Friday, June 3, 2011

A Lesson in Disappointment

I've just recently started introducing the shower to my boys. When they take their baths at night, I will turn on the shower head for a few seconds and let the water trickle down on them. They really seem to love it, as they always ask for more "helicopter", (yeah, I have NO idea why they think it's a helicopter, but whatevs).

It's really cute to watch, they start giggling and squirming around the tub, tentatively reaching their little fingers into the stream of water coming from above. Tonight I kept turning the shower on for about 30 seconds, then I would turn it off. Binker would quickly say, "I want shower please!", so I would turn it back on and we would repeat the cycle all over again. After several times of doing this, I finally decided that was enough, and said, "No more shower".

Binker looked up at me and said, "Oh well, that's life. I love you."

My heart melted at the sweet way he shrugged it off.

It got me thinking about how I handle disappointments in my own life.
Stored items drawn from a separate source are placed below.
Co1 Ge7 Na1 Ni5 (space group Pmm2) | ML-DFT (r2SCAN) | formation enthalpy: -0.2 eV per atom
Hf1 Sb1 Zr2 (space group Cmcm) | ML-DFT (r2SCAN) | bulk modulus B: 112 GPa
Mn1 Pt1 S4 (space group C2/m), Cl_S center, at the chemical potential limit most favorable to the defect | ML-r²SCAN+rVV10 with HSE06 band edges (remark: further charges may be stable) | E_form (EF at midgap): 0.7 eV
Ni1 Sr2 W2 (112) (space group Immm) | ML-RPBE | RPBE-calculated oxygen adsorption energy ΔE_O*: -2.2 eV
ordered MgSiAs0.5P1.5 (space group C2), Se_P center, at the chemical potential limit most favorable to the defect | ML-r²SCAN with HSE06 band edges (remark: further charges may be stable) | E_form (EF at midgap): 0.8 eV
SrYGaO4 (space group Pnma) | ML-HSE06 with spin-orbit coupling | estimated electronic band gap: 5.1 eV
Cd2 O8 Te3 (space group C2/c) | ML-DD-r²SCANH with spin-orbit coupling | estimated electronic band gap: 5.5 eV
Te(HCO2)3 (space group R3m) | ML-hybrid DFT (HSE06) | estimated electronic band gap: 3.0 eV
Ge3 S1 Te2 (space group P-3m1) | ML-rVV10 | estimated electronic band gap: 0.0 eV
Co2 Ga3 In3 Mn3 (space group Pmna) | ML-DFT (r2SCAN) | bulk modulus B: 86 GPa
tetragonal HfO2 (101)/hexagonal GaN (10-10) heterostructure, lattice match 2 | ML-r²SCAN+rVV10 with HSE06 band edges | Ev(HfO2) - Ev(GaN): -1.9 eV
ordered SrRh2Zn0.5Mg1.5 (space group P-4m2) | ML-DFT (r2SCAN) | free-carrier plasma frequency: 3.4 eV
Mg6 S3 Se1 Te2 (space group P4/mmm) | ML-DFT (r2SCAN) | total (electronic + ionic) dielectric constant: 20
Co10 Hf1 La1 (space group Pmmm) | ML-DFT (r2SCAN) | bulk modulus B: 149 GPa
melt-quenched amorphous HfO2–Al2O3–La2O3–SiO2 (59.1 mol% HfO2, 18.8 mol% Al2O3, 15.4 mol% La2O3, 6.7 mol% SiO2) | ML-r²SCAN+rVV10 (remark: a learned potential made the glass) | material density: 6.8 g/cm^3
TiN (001)/CaWO4 (112) interface | ML-r²SCAN+rVV10 with HSE06 band edges | Schottky barrier to the conduction band: 0.6 eV
ferroelectric orthorhombic HfO2 (110)/BaTiSi3O9 (0001) heterostructure | ML-r²SCAN+rVV10 with HSE06 band edges | Ev(HfO2) - Ev(BaTiSi3O9): -0.1 eV
Co(0001) on Ca-ended CaSnO3(010) (orthorhombic perovskite structure) | ML-r²SCAN+rVV10 with HSE06 band edges | Schottky barrier to the conduction band: 0.5 eV
In9 Si5 (0001) (space group P63/m) | ML-DFT (r2SCAN) | surface formation energy: 0.4 J/m²
melt-quenched amorphous ZnO–HfO2–Al2O3–ZrO2 (67.7 mol% ZnO, 15.9 mol% HfO2, 5.8 mol% Al2O3, 10.6 mol% ZrO2) | ML-r²SCAN+rVV10 (remark: a learned potential made the glass) | energy of formation ΔEf: -2.4 eV per atom
Ca2 O7 S2 (001) (space group P-1) | ML-DFT (r2SCAN) | surface formation energy: 0.3 J/m²
β-Ga2O3/β-Al0.75In0.5Ga0.75O3 heterojunction, pseudomorphic on β-Al0.75In0.25GaO3(−201) | an ML model of a dielectric-dependent hybrid + spin-orbit coupling (remark: this method failed a lab check) | Ev(β-Ga2O3) - Ev(β-Al0.75In0.5Ga0.75O3): -0.3 eV
RbPdH2 (space group Cmcm) | ML-DFT (r2SCAN) | free-carrier plasma frequency: 3.1 eV
Ag1 Lu1 Se2 (space group P212121) | ML-r²SCAN+rVV10 (remark: without LO-TO splitting) | highest Γ-point phonon frequency: 207 cm⁻¹
InAl4 (space group P-3), (3-2-11) surface | ML-DFT (r2SCAN) | vacuum work function: 4.0 eV
TiN (100) on a tetragonal ZrO2 (001) substrate | ML-r²SCAN+rVV10 with HSE06 band edges (remark: this method failed a lab check) | Schottky barrier to the conduction band: 0.9 eV
Al1 Mn3 V2 (110) (space group Cmmm) | ML-DFT (r2SCAN) | vacuum work function: 4.0 eV
HfGa3/CdS (10-10) | ML-DFT (r2SCAN) | interface energy: 0.4 J/m²
Ge1 O10 S4 (space group Pa-3), F_O center | ML-hybrid DFT (HSE06) (remark: further charges may be stable) | (+/0) CTL above the VBM: 2.4 eV
Al1 N1 O2 Si1 (001) (space group Pca21), from the bulk band edges | ML-hybrid DFT (HSE06) | ionisation energy: 8.4 eV
In4 Si2 Y1 (space group Pnnm), v_Y⁰ center, Y-rich conditions | ML-DFT (r2SCAN) | E_form: 2.9 eV
Ce1 Li2 Sr1 Te4 (space group P2/m) | ML-r²SCAN+rVV10 | CBM effective mass: 29 m_e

I know when I don't get something I want, or when things don't go my way, I can have a tendency to get mad or frustrated, and think, Why didn't I get what I want?

And while I realize that a lot of the things I may want or hope for are much bigger than simply wanting to watch the shower for a few seconds, I still think that we can learn a lot from children, and their simplistic attitudes toward life, because truly, it's just life. When did I stop saying "Oh well", and instead start brewing over disappointments for days or weeks at a time?

From now on I want to make an honest effort to learn from my children, and follow in their ability to say "Oh well, that's life. I love you", and move on, rather than sitting in self pity.

I mean, this is how Binker lives, and he looks pretty happy, don't you think?